Always a fashion plate
Funny how some things change but stay the same. When I was a kid, I wore shorts and a t-shirt a lot of time and now that I’m retired I wear shorts and a t-shirt most of the time.
In between the time I was a kid and now, my dress certainly changed. I remember when I went to college at Northeastern State in Tahlequah, I wanted to look my very best, so I outfitted myself with a whole new wardrobe. I had a new pair of wingtips shoes and I always wore socks to match my shirt. If I had a light blue shirt, I wore light blue socks. If it was a black shirt, I wore black socks, etc. You know, being fashion-conscious was very important in the mid-1960s.
Hair-style, too. All through high school, I had a flat-top, but in college I let my hair grow out some and stared combing it, with part on the left side.
When I left college and went into the Air Force I usually wore fatigues every day. When I left the Air Force and went back to college I still wore fatigues much of the time. Military clothes, including combat boots, seemed to be the norm by that time.
By then, long sideburns were in. At Altus Air Force Base right before my discharge, I worked nights and I had started growing them, anyway, because no officers or my bosses ever saw me, until one day I had to go in for inspection after I got off work. I, for lack of a better word, failed inspection and had to go right home and shave my sideburns off, and report back for duty, or inspection, as it were.
Back in college, however, I let them grow long again. Plus, I started wearing a mustache, fu man choo-style. Man, I was cool.
Then it was graduation time and time to get out in the real world and begin working. My dress went back to conservative, I got rid of the mustache and had to start acting a little more professional. I did grow a beard in 1976, year of the centennial, but I didn’t keep it long. I never liked the beard look.
For a while, after I moved from the Kilgore News-Herald to the Longview News-Journal, I wore a tie to work every day. Then one day the publisher made it mandatory to wear a tie, and I stopped. Just to be a rebel, I suppose.
Once I left the newspaper and went to work as SID at LeTourneau University, I was back wearing shorts again, at least, from about April to November, or whenever the weather got too cold Now, I’m retired and I wear nothing but shorts, unless it gets too cold.
3 Comments:
Yep, funny how clothing changes with the job. I never had to wear a coat & tie to work, but when I worked for the publishing company, I did have to wear a tie when I first started there. That didn't last long as people started becoming more casual.
I never have liked to wear shorts out in public that much though. Don't want to make people feel bad by having to look at my bird legs. - Jim Patterson
Clothes are a funny cultural accommodation. Ever wonder why men's shirts have collars? Or why men's clothing buttons differently than women's? Ditto the belts?
When I worked for AT&T Long LInes Division we had to wear a suit, white shirt, tie, and a hat whenever we traveled for the company. Also, we sat in first class because, as my boss explained to me, "that's where our customers sit." For years I wore a tie to my engineering job at the AEDC but gave it up about 30 years ago. Now I wear an open shirt under a sport coat for everything--including church.

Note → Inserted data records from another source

VASP averages an electron's electrostatic energy in the smooth density over a small sphere round each nucleus. Between atoms of one element, a lower energy tends to bind the core electrons more tightly. It isn't a core level, which also feels exchange and correlation, and the true shape of the atom's own shells inside its sphere. So calculated core levels can split by more or less. These are VASP's values in eV, with the atoms in order of atomic number.

```
 average (electrostatic) potential at core
       1-110.7502       2-110.7131       3-110.7145       4-110.7494       5-110.7463
       6-110.7130       7-110.7151       8-110.7493       9 -40.5447      10 -39.5541
      11 -40.1486      12 -39.5620      13 -40.0407      14 -39.9626      15 -39.8901
      16 -39.9510      17 -39.8251      18 -40.1028      19 -40.5300      20 -39.9077
      21 -39.7684      22 -39.9514      23 -40.0112      24 -39.7751      25 -40.1375
      26 -40.0060      27 -39.5528      28 -40.1417      29 -39.5616      30 -40.0471
      31 -39.9616      32 -39.8495      33 -40.0105      34 -39.8234      35 -40.0982
      36 -40.5086      37 -39.9078      38 -39.7677      39 -40.0104      40 -39.9445
      41 -39.8218      42 -40.1481      43 -39.9462      44 -40.5358      45 -55.4876
      46 -55.5286      47 -55.5052      48 -55.5048
```

| Site | Energy at the core (eV) | Below the element's mean (eV) | Madelung potential of the Bader charges (V) |
| --- | --- | --- | --- |
| Lu1 | -40.545 | +0.56 | -4.58 |
| Lu2 | -39.554 | -0.43 | -6.06 |
| Lu3 | -40.149 | +0.17 | -2.87 |
| Lu4 | -39.562 | -0.42 | -6.26 |
| Lu5 | -40.041 | +0.06 | -0.42 |
| Lu6 | -39.963 | -0.02 | +5.91 |
| Lu7 | -39.890 | -0.09 | +5.03 |
| Lu8 | -39.951 | -0.03 | +0.89 |
| Lu9 | -39.825 | -0.16 | +6.59 |
| Lu10 | -40.103 | +0.12 | -2.00 |
| Lu11 | -40.530 | +0.55 | -6.92 |
| Lu12 | -39.908 | -0.07 | +6.88 |
| Lu13 | -39.768 | -0.21 | +3.64 |
| Lu14 | -39.951 | -0.03 | -0.65 |
| Lu15 | -40.011 | +0.03 | -0.20 |
| Lu16 | -39.775 | -0.21 | +5.65 |
| Lu17 | -40.138 | +0.16 | -2.43 |
| Lu18 | -40.006 | +0.03 | -1.35 |
| Lu19 | -39.553 | -0.43 | -6.03 |
| Lu20 | -40.142 | +0.16 | -2.65 |
| Lu21 | -39.562 | -0.42 | -6.27 |
| Lu22 | -40.047 | +0.07 | -0.30 |
| Lu23 | -39.962 | -0.02 | +5.89 |
| Lu24 | -39.849 | -0.13 | +5.21 |
| Lu25 | -40.011 | +0.03 | -0.35 |
| Lu26 | -39.823 | -0.16 | +6.53 |
| Lu27 | -40.098 | +0.12 | -1.68 |
| Lu28 | -40.509 | +0.53 | -4.07 |
| Lu29 | -39.908 | -0.07 | +6.87 |
| Lu30 | -39.768 | -0.21 | +3.20 |
| Lu31 | -40.010 | +0.03 | -2.56 |
| Lu32 | -39.944 | -0.04 | +0.94 |
| Lu33 | -39.822 | -0.16 | +5.82 |
| Lu34 | -40.148 | +0.17 | -2.69 |
| Lu35 | -39.946 | -0.03 | -0.58 |
| Lu36 | -40.536 | +0.56 | -7.20 |
| Nb1 | -110.750 | +0.02 | -5.67 |
| Nb2 | -110.713 | -0.02 | -16.51 |
| Nb3 | -110.715 | -0.02 | -16.52 |
| Nb4 | -110.749 | +0.02 | -5.53 |
| Nb5 | -110.746 | +0.01 | -5.59 |
| Nb6 | -110.713 | -0.02 | -16.51 |
| Nb7 | -110.715 | -0.02 | -16.53 |
| Nb8 | -110.749 | +0.02 | -5.59 |
| Tl1 | -55.488 | -0.02 | +13.49 |
| Tl2 | -55.529 | +0.02 | +10.03 |
| Tl3 | -55.505 | 0.00 | +12.94 |
| Tl4 | -55.505 | 0.00 | +10.47 |

The Madelung potentials are Ewald sums over point charges at the other nuclei. A higher one binds electrons more tightly, but it leaves out the atom's own charge and the shapes of its neighbours, so it need not follow small shifts. Their energy, E = ½ Σ qV, is -1.20 eV per atom with the Bader charges.

### Means over the orderings

The weights are scaled to add to one: 0.774, 0.208 and 0.019. The spread is the weighted standard deviation.

| Element | Bader charge (e) | Spread between orderings (e) | Volume (Å³) |
| --- | --- | --- | --- |
| Lu | +0.330 | 0.004 | 25.63 |
| Nb | -0.309 | 0.008 | 20.75 |
| Tl | -2.100 | 0.014 | 40.14 |

| Pair | Distance (Å) | Least density (e/Å³) | Orderings that have it |
| --- | --- | --- | --- |
| Nb–Nb | 2.978 | 0.269 | F3-1 (Pmm2), F3-153 (Pmm2) and F3-361 (Pmm2) |
| Lu–Nb | 3.168 | 0.178 | F3-1 (Pmm2), F3-153 (Pmm2) and F3-361 (Pmm2) |
| Lu–Tl | 3.387 | 0.135 | F3-1 (Pmm2), F3-153 (Pmm2) and F3-361 (Pmm2) |
| Lu–Lu | 3.410 | 0.120 | F3-1 (Pmm2), F3-153 (Pmm2) and F3-361 (Pmm2) |

Maxima of the density away from the nuclei hold 0.021 electrons per atom, which are counted for no atom.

Good one, John. I can relate to all you said, too. When I went to work for the government back in '70 as an air traffic controller, we all had to wear white shirts, black ties, and dark slacks. Everyone looked the same, except for size. It was several years before the dress code was relaxed for us and we could shed the ties...and finally, turn to shirts with color. If you were to visit the same radar control rooms and airport towers today, you would find a stark contrast from those early days. Now controllers get away with wearing shorts, collar-less shirts, shoes without socks, etc. Yet, they want the public to consider them 'professionals'. They do 'dress up', however, if they know there might be a news reporter with a camera coming by.